Last year, Asmodee and Z-Man Games released the deck management game Challengers. The game is designed to more or less create the feel of a card game tournament and you can improve and edit your deck between bouts. Challengers supports 1-8 players and has an average play time of 45 minutes. Asmodee was very kind to provide me with a copy of the game to review, but you can grab your own copy from your local game store or Asmodee’s site with an MSRP of $39.99. The game designers are Johannes Krenner and Markus Slawitscheck.
Challengers is an interactive Deck Management game with an original tournament gameplay style for 1-8 players. Play individually or with a group of friends!
Each round, each player improves their deck with new characters and battle against new opponents.
75 distinct characters with more than 40 exciting effects create a unique experience every game!
This game has been a lot of fun. I’m a fan of trading card games and Challengers does a decent job of emulating some of the feelings with playing in a card game tournament, but it is extremely simple. There are two main phases to the game: the Deck Phase and then the Match Phase. The Deck Phase occurs at the start of every round and allows you to add new cards to your deck and even remove weaker ones. During the Match Phase, you’ll basically play a slightly more complex version of War until you or your opponent either fill up your bench or run out of cards in your deck. You then repeat this cycle for seven rounds and then if you have more than two people, there is a final round with no Deck Phase where the players with the most fans (gained via card effects and by winning matches) face off one final time to determine the best.

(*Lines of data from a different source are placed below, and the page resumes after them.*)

DFT results

A free-standing 2D crystal of WMoS₂Se₂ was studied in PBEsol, where its E_vac − E_CBM equals 3.9 eV.
CaPbZr₂O₆ (space group Pmm2, orthorhombic) was studied in r2SCAN+rVV10, where its volume equals 14 Å³ per atom.
Within PET-OMAD-S (machine-learned potential), Sr₂MgWSe₆ (space group I4/m, tetragonal) is found to have a lowest optical phonon frequency at Γ (imaginary shown as negative) of -79.81 cm^-1.
CoAg (space group Cmmm, orthorhombic) was studied in EAM (force field) (remark: without LO-TO splitting), where its ω_max(Γ) equals 235 cm^-1.
BaZrS3 (space group P63/mmc) was studied in PBE, where its ΔHf equals -1.8 eV per atom.
CdHg₂Te₃ (space group C2, monoclinic) (+3% uniaxial strain along [100]) was studied in PBE (remark: doubtful), where its direction-averaged optical dielectric constant equals 12.10 and its isotropically averaged refractive index n(λ → ∞) equals 3.479.
Within PBE+D3(BJ), WMo₃S₇Se (space group P3m1, trigonal) is found to have a volume of 18 Å³ per atom.
calcite-type VBO₃ (-0.5% biaxial strain in the (0001) plane) was studied in PBEsol, where its density of electronic states g(E) within roughly 0.2 eV on either side of the Fermi level equals 0.395 states/eV per atom, its spin polarization near the Fermi level equals 100 %, its maximum atom-resolved spin moment equals 1.892 μB, its E_strained − E_unstrained equals 0.556 meV/atom and its average in-plane stress (tensile positive) equals -2.087 GPa.
TiMoN₂ (space group P3m1, trigonal) was studied in SevenNet-l3i5 (machine-learned potential), where its elastic stiffness c44 equals 25.58 GPa, its Hill-averaged Poisson ratio equals 0.421, its polycrystalline longitudinal elastic wave velocity vl equals 7.004 km s⁻¹, its S-wave velocity of the polycrystalline material equals 2.587 km s⁻¹ and its Debye temperature ΘD from the average sound velocity equals 380.2 K.
WMo₃S₈ (space group Pmm2, orthorhombic) (+2.4% biaxial strain in the (010) plane) was studied in HSE06@PBE, where its calculated Eg^dir equals 1.874 eV.
Within MS2, wurtzite GaN (space group P63mc) (+5.4% shear strain between [0001] and [11-20]) is found to have a calculated band gap Eg of 1.7 eV. As measured, unstrained GaN (2H, P63mc) has a band gap of 3.5 eV (2 K, gap at Gamma).
GaAlN₂ (space group P3m1, trigonal) (-1.5% uniaxial strain along [1-100], other dimensions held) was studied in MACE-MPA-0 (machine-learned potential), where its E_strained − E_unstrained equals 2.574 meV/atom and its uniaxial stress (tension positive) equals -4.968 GPa.
W₂MoO₉ (space group Cmmm, orthorhombic) (+2.4% uniaxial strain along [010], other dimensions held) was studied in HSE06@PBE, where its calculated Eg^dir equals 2.519 eV.
Within PBEsol+D3, rock salt AgCl (space group Fm3̄m, cubic) (-1.5% uniaxial strain along [110]) is found to have a volume of 20 Å³ per atom. Experimentally, unstrained AgCl (Fm-3m) has a volume of 21.33 Å³/atom (diffraction).
Cu₂Co₂N (space group P4/mmm, tetragonal) was studied in PBE, where its calculated density equals 7.869 g/cm^3, its average nearest-neighbor distance equals 2.039 Å, its unit-cell parameter a equals 3.855 Å, its lattice constant c equals 3.677 Å and its first-shell ⟨d⟩ at the Co site equals 2.499 Å.
Mg2CdHgTe4 (space group Cm) (+1.5% biaxial strain in the (001) plane, other dimensions held) was studied in PBEsol, where its electron band mass equals 0.09 m0.
Within GW (G₀W₀@PBE), K₂TaNbO₆ (space group Amm2, orthorhombic) (+1.5% biaxial strain in the (001) plane) is found to have a calculated band gap Eg of 2.7 eV. In experiments on unstrained KTa0.5Nb0.5O3 (alloy), the band gap is 3.6 eV.
PdBrI (space group R3m, rhombohedral) was studied in rev-vdW-DF2, where its calculated density equals 6.623 g/cm^3, its average nearest-neighbor distance equals 2.717 Å, its unit-cell parameter a equals 3.918 Å, its lattice constant c equals 17.72 Å and its Pd-site bond length averaged over the 6 nearest neighbours equals 2.728 Å.
w-BN (space group P63mc) (+2% biaxial strain in the (0001) plane) was studied in PBE+D3(BJ), where its volume equals 6 Å³ per atom. Measurements on unstrained BN (F-43m) find a volume of 5.91 Å³/atom (diffraction).
AlCu (space group R3̄m, rhombohedral) (on the lattice of NiCu) was studied in PBE, where its density of electronic states g(E) within roughly 0.2 eV on either side of the Fermi level equals 0.306 states/eV per atom and its mean Fermi speed equals 7.156 10⁵ m/s.
Y₂HfTiO₇ (space group Cm, monoclinic) (-0.5% biaxial strain in the (100) plane) was studied in PBEsol, where its unit-cell parameter a equals 6.773 Å, its length of lattice vector b equals 9.346 Å, its lattice constant c equals 5.354 Å, its calculated density equals 5.136 g/cm^3, its average nearest-neighbor distance equals 1.939 Å and its shortest Hf–neighbor distance in the first coordination shell equals 1.949 Å.
Within vdW-DF-cx, Cd3ZnTe2Se2 (space group Amm2) (-1.2% uniaxial strain along [001]) is found to have a volume of 29 Å³ per atom.
Within MACE-MPA-0 (machine-learned potential), Pt₂Ni₂SiGe₃ (space group Pm, monoclinic) is found to have a lowest optical phonon frequency at Γ (imaginary shown as negative) of 69.11 cm^-1.
Within PBE, Hf3N2O3 (space group Cmcm) (+1.5% uniaxial strain along [001]) is found to have an electron band mass of 0.91 m0.
BaO (space group P4/nmm, tetragonal) (on the lattice of PbO) was studied in PBE+D3(BJ), where its electron band mass equals 0.46 m0. In experiments on unstrained BaO (phase not stated), the electron mass is 0.59 m_e (600 K, Hall mobility).
Within PBE, NbNiSi (space group F4̄3m, cubic) (on the lattice of MoNiSi) is found to have a calculated band gap Eg of 0.0 eV.
Within GLLB-SC, SnTi₅N₈ (space group R3̄m, rhombohedral) (on the lattice of SnGe5N8) is found to have a calculated Eg^dir of 2.096 eV.
Y2Fe17C3 (space group R-3m) was studied in r2SCAN, where its net spin moment equals 1.8 Bohr magnetons per atom.
Within LAK, Ga₃AlSb₄ (space group R3m, rhombohedral) (+1.12% shear strain between [0001] and [1-100]) is found to have a calculated Eg^dir of 0.898 eV.
Within LDA, dyscrasite (Ag₃Sb) (space group Pmm2, orthorhombic) (remark: without LO-TO splitting) is found to have an ω_max(Γ) of 174 cm^-1.
GaB4P5 (space group Imm2) (at 0.5 GPa) was studied in MACE-MPA-0 (machine-learned potential), where its volume equals 13 Å³ per atom.
Hf₃TiO₈ (space group Cmmm, orthorhombic) was studied in SevenNet-l3i5 (machine-learned potential), where its volume equals 11 Å³ per atom.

As you might imagine, this means that most of the strategy is in the Deck Phase. You need to balance having enough cards to not deck out with not having too many cards filling up your bench. Luckily, cards of the same name stack, so if you can get repeat copies, you’re in luck. There are also cards that move your cards from your bench into a discard pile that you’ll want to look for as well. Will you try to go all-in on 1-2 factions or diversify your deck to cover more ground?
Overall, I think this is actually a lot of fun and even my wife, who isn’t a big fan of deckbuilding games, enjoyed playing it. Challengers has a lot of fun art by Jeff Harvey and it’s honestly one of the biggest draws of the game. The game comes with four fabric playmats which look and feel fantastic and three plastic card trays help you stay organized for the Deck Phase. The game definitely has potential to grow with new factions being added and I’m sure additional game modes could even be designed. Sadly, I didn’t have a chance to play with a full group of 8 people, but it was a lot of fun with 4 of us. You will need quite a bit of space and be able to move around the space since each round will have different pairings.
I did try Challengers in the 2-player game and while doable, it’s not ideal. The only changes made are that there’s no final round and if you ever have 11 fans more than your opponent, you instantly win and the game ends. The trick is that because there’s only one opponent, it’s a lot easier to have a snowball effect. When there are more people, you have to adjust your deck for a wider variety of matches, but in a 2-player game, you don’t have to be as adaptable. I think there are some tweaks that could help it work a bit better, but at the end of the day, it just wasn’t the best experience for me.
At the end of the day, I do recommend Challengers for larger groups. The 4-player games were a blast and hopefully soon I can get a big enough group to do an 8-player game. Even if you’re not a big fan of deckbuilding games, this might be one to try out.